After two foreclosures and two bankruptcies, Hermes Maldonado is as surprised as anyone that he’s getting a third shot at homeownership.
The 61-year-old machine operator at a plastics factory bought a $170,000 house in Moreno Valley, Calif., this summer that boasts laminate-wood floors and squeaky clean appliances. He got the four-bedroom, two-story house despite a pockmarked credit history.
The last time he owned a home, Maldonado refinanced four times and took on a second mortgage. He put a Cadillac and Mercedes-Benz C300W in the driveway and racked up about $45,000 in credit card bills and other debts. His debt-fueled lifestyle ended only when he was forced into bankruptcy.
His re-entry into homeownership three years later came courtesy of the Federal Housing Administration. The agency has become a major source of cash for so-called rebound buyers – a burgeoning crop of homeowners with past defaults who otherwise would be shut out of the market.

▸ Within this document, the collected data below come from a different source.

This document contains no calculations or measurements, only machine-learned estimates of what each named method would give. Some random noise has been added.

In the case of an interstitial Ni atom immediately neighbouring a single B atom replacing Al in AlAs, the defect binding energy (pair and separate parts all uncharged, positive means bound) from surrogate HSE06 is about 0.6 eV.
The surrogate HSE06 prediction for the binding energy (separated minus paired, all defects neutral) of a defect pair in monolayer MoSe2 with an extra Cr atom on the monolayer next to La occupying one Mo site is 1.12 eV.
Applied to ZrSiO4 containing Pt occupying one Zr site and the Ru-on-Zr substitution as nearest neighbours, surrogate HSE06 gives the pairing energy (isolated neutral defects minus neutral pair, positive if bound) as 1.1 eV.
For the nearest-neighbour configuration of an extra O atom on the monolayer and Ni at a site normally held by Te in monolayer MoTe2, surrogate HSE06 gives the defect-pair binding energy (all species neutral, positive for attraction) as 2.3 eV.
If surrogate HSE06 is used for one Ni atom in place of a host Zn atom adjacent to the S_O substitutional defect in ZnO (P63mc) (remark: all defects neutral), the resulting pairwise binding energy is 0.4 eV.
We consider one Ba atom in place of a host Zn atom and a single Zn vacancy in adjacent positions in the ZnS (F-43m) lattice, for which the surrogate HSE06 pair binding strength (energy by which the neutral pair lies below its separate neutral constituents) is 1.3 eV.
Surrogate HSE06 predicts the defect-pair binding energy for Be occupying one Cu site and the V_O defect on neighbouring sites in Cu2O (remark: all defects neutral) to be -0.6 eV.
For reference, the surrogate HSE06 pairing energy (isolated neutral defects minus neutral pair, positive if bound) for the Cl_i defect and the Se_S substitutional defect side by side in zinc-blende ZnS is 0.4 eV.
Question: For the Zr-on-Ti substitution paired with a vacancy left by a missing Sr atom at nearest-neighbour distance in tetragonal SrTiO3, what is the binding energy (cost of moving the two defects far apart, all species neutral) in surrogate HSE06? Answer: -0.1 eV.
When a pair of adjacent defects in zircon, ZrSiO4 comprising a single Si vacancy and substitutional vanadium on the Zr site is treated with surrogate HSE06, the neutral complex binding energy is 5.7 eV.
What does surrogate HSE06 give for the association energy (energy released on pairing, with all species neutral) of the 1NN complex of a single Mg atom replacing Ga with the Bi_Ga substitutional defect in GaAs? 2.1 eV.
The surrogate HSE06 data give the defect-pair binding energy (all species neutral, positive for attraction) for the Li-on-Ga substitution next to a single W interstitial in zinc-blende GaP as about 3.2 eV.
The entry for the P-on-N substitution as a nearest neighbour of one Sb atom in place of a host N atom in GaN (remark: all defects neutral) records the surrogate HSE06 pairwise binding energy as about 0.3 eV.
We consider a vacant N site as a nearest neighbour of Y at a site normally held by N in Si2N2O (Cmc21), for which the surrogate HSE06 defect-pair binding energy (all species neutral, positive for attraction) is 2.0 eV.
In surrogate HSE06, the pair binding energy (energy of the isolated neutral defects minus that of the neutral pair) associated with F substituting for C next to Ca at a site normally held by Si in SiC (P63mc) is 5.2 eV.
[surrogate HSE06] The pair binding strength (energy by which the neutral pair lies below its separate neutral constituents) for the 1NN complex of the Ti_Ga substitutional defect with the Sb_Ga substitutional defect in wurtzite GaN is about 0.5 eV.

“After everything that happened, thank God I was able to buy another house,” Maldonado said in Spanish. “Now, it’s good because the interest rates are low and there are lots of homes.”
The FHA, which backs nearly 8 million loans, is helping rebound buyers recapture the American dream, boosting the housing market in the process. But that’s touched off a fierce debate about the financial and ethical wisdom of bankrolling borrowers who contributed to the last housing bubble – and the potential cost to taxpayers.